--- Passage to read ---
>>

It took me months to read Shylock Is My Name. When I finally sat down and read another in the Hogarth Shakespeare series, The Gap of Time, I knocked it out in two days.

There were a couple of reasons for that. One, I started it on Thanksgiving, so I had time alone (recluse that I am, it isn't unusual for me to slip away at large family gatherings and keep my anxiety lower) to read it; and two, I am less familiar with The Winter's Tale from which the book is pulled, so the reading felt a little fresher.

But I'm not certain that's entirely the case, as I think about it. Perhaps it was the book was shorter, had more white space, or some other psychological trick. Additionally, the copy I purchased off of Amazon last year (instead of buying it, like a good boy, from the shelf of a bookstore--an independent one, if there were one close by) is actually an uncorrected proof (Not For Sale). This didn't really click in my head until I realized what I was holding: The other three titles of the Hogarth Shakespeare series are in hardback (with a price tag to match). This one was already in paperback? Then I realized that I had bought what I ought not to have: An ARC (Advance Reading Copy) of an ARC.

It showed. The table of contents has place holders for the pages of the different sections of the book. There were a lot of grammar errors--more than a book normally has. There were a couple of ***** spots (I'm not editing anything; that's what was on the page) and notes for continuity.

Part of the reason I liked reading this one, I believe, is because it felt a little like I was peeking behind the curtains of a professional writer, reading what I shouldn't have read, and enjoying the illicit (almost voyeuristic) thrill of it. This made me feel (a little) better about my own inadequacies as a writer. Though the phrase "Everyone feels that way" doesn't usually make me feel better, it is reassuring to know that even someone with the reputation and resume as Jeanette Winterson (whom I've never read before) has similar tricks as I do for getting through a draft.

And the book itself? Well, like Shylock Is My Name, there's a lot of ambiguity. It ends much "happier" than Jacobson's book. There's a lot more sex in it, but less self-loathing (note: not no self-loathing); more swearing, but less introspection. It doesn't put the Other into as uncomfortable a focus, though both have characters rife with casual antisemitism, which is alarming and probably true to life.

There are a couple of moments that are fourth-wall bending, though nothing on par with Jacobson's set up. Shakespeare is invoked a little more frequently, but never in a way that feels like a shoehorned approach. That is enjoyable--I don't know if I would have the restraint, were I to write a book like this, not to put in more direct call backs to the Bard. Indeed, every book I've written has something from him, a piece I've deliberately selected to include.* Sometimes I have to rely on verbiage that he's given us ("in a nutshell" or "foregone conclusion"), which I always write with a smug smirk on my smarmy face, knowing that most will read it as cliche while I mean it as allusion. But Winterson's prose takes a less open approach, which I liked.

<<

--- Apply what you read ---
- 1) List the four signs of an unfinished book that the review of The Gap of Time describes in the paragraph starting "It showed."
- 2) In one to three sentences, explain why having an uncorrected proof was part of what made the book enjoyable, according to the review of The Gap of Time.

--- Information provided ---
>>

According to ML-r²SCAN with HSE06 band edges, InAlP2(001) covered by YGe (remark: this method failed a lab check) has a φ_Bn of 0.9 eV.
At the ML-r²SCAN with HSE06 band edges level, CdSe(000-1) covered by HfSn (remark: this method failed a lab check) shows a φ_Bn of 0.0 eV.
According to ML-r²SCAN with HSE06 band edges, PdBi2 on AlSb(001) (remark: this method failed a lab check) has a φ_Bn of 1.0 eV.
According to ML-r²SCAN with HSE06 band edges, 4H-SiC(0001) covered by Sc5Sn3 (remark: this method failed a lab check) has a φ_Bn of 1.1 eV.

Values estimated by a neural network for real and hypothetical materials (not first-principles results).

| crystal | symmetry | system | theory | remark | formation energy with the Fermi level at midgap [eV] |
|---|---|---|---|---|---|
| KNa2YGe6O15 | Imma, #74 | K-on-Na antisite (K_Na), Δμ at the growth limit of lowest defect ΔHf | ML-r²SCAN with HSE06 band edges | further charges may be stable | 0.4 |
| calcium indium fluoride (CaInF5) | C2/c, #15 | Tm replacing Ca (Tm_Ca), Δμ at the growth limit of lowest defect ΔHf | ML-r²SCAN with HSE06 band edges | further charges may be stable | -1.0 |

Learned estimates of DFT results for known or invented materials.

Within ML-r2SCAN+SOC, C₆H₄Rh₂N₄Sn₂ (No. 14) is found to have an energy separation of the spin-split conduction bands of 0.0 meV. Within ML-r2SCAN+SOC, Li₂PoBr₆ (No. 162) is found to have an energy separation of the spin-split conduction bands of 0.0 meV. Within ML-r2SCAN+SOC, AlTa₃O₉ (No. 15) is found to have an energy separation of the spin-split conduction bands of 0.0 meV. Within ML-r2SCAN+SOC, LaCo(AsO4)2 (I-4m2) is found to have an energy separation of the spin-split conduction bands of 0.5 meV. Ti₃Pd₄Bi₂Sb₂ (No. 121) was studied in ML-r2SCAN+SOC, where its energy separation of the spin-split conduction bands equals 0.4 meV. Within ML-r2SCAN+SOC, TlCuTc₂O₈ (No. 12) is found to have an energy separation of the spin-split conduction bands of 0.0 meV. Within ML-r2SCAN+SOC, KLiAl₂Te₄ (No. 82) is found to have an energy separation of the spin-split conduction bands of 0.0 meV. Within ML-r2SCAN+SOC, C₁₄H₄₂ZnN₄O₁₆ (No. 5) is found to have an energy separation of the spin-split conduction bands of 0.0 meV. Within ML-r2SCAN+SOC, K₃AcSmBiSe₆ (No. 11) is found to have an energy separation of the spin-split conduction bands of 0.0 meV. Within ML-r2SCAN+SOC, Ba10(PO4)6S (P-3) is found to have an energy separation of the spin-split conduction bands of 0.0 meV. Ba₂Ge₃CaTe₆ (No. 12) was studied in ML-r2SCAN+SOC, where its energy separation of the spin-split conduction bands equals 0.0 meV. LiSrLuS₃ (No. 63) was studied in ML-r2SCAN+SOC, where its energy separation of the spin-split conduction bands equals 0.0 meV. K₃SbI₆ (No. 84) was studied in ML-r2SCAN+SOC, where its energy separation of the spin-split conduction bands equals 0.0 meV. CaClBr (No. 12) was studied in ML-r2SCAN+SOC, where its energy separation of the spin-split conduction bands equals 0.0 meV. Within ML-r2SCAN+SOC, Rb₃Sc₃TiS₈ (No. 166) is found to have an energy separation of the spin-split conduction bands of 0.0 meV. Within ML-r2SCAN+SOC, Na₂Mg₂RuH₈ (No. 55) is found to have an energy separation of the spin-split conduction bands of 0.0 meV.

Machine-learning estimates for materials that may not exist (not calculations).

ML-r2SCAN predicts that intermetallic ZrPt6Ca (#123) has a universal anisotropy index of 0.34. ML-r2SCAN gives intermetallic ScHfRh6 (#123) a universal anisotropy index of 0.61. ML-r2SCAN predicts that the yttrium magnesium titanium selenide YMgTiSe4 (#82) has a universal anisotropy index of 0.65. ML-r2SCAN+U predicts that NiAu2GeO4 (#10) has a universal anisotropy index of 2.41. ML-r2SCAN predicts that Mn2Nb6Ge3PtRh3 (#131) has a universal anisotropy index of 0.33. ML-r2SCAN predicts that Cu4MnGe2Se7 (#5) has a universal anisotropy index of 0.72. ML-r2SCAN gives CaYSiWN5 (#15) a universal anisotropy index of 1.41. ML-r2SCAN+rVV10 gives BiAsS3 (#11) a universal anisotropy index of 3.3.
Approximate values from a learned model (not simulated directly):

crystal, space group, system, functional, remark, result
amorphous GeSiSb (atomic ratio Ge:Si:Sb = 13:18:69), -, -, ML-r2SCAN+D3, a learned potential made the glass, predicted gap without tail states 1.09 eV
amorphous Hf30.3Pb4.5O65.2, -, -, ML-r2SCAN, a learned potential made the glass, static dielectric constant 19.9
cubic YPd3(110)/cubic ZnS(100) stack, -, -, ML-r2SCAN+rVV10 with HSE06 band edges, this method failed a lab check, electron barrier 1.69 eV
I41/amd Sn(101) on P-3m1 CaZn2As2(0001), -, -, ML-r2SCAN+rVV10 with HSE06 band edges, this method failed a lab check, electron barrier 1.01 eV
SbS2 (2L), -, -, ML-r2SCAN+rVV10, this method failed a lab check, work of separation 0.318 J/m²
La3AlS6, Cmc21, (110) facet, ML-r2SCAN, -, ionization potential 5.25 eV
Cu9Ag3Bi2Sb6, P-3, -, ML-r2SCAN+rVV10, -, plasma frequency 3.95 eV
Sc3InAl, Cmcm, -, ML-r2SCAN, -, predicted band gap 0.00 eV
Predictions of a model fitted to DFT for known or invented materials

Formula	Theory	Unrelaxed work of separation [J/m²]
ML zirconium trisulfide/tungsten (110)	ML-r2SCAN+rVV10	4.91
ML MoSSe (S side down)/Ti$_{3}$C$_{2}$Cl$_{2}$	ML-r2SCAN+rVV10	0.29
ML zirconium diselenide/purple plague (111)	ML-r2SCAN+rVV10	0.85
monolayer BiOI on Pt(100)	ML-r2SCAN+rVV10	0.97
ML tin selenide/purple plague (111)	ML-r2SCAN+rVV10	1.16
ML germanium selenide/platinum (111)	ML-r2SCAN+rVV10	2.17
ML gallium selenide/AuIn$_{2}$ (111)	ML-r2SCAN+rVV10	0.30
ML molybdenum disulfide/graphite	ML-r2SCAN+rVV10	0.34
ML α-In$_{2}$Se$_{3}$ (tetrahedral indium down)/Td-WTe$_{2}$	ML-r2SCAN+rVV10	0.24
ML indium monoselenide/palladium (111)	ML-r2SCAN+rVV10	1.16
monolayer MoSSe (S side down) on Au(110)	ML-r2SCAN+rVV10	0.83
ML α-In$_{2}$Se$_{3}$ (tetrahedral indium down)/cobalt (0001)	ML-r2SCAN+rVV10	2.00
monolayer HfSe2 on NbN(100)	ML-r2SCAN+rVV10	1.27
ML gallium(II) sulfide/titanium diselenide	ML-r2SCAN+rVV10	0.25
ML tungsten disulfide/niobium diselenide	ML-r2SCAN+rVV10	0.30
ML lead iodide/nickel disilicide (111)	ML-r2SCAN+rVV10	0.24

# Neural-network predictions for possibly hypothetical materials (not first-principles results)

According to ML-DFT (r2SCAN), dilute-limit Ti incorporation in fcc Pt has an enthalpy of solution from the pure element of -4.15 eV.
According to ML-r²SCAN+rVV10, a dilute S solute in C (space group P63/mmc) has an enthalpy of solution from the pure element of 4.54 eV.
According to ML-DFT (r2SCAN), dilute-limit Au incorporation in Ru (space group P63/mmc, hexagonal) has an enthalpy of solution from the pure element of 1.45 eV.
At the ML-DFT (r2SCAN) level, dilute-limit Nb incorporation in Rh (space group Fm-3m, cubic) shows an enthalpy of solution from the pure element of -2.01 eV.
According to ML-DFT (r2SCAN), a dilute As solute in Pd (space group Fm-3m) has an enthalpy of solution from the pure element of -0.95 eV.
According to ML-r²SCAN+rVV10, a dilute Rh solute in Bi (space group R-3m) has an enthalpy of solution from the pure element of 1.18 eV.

<<

--- Answer section ---
- 1)
- Place holders in the table of contents for the pages of the book's different sections
- A lot of grammar errors, more than a book normally has
- A couple of ***** spots
- Notes for continuity

- 2) It felt a little like peeking behind the curtains of a professional writer and reading something that shouldn't have been read, which brought an illicit, almost voyeuristic thrill. This made the reviewer feel a little better about their own inadequacies as a writer, since it was reassuring that even someone with Jeanette Winterson's reputation and resume has similar tricks for getting through a draft.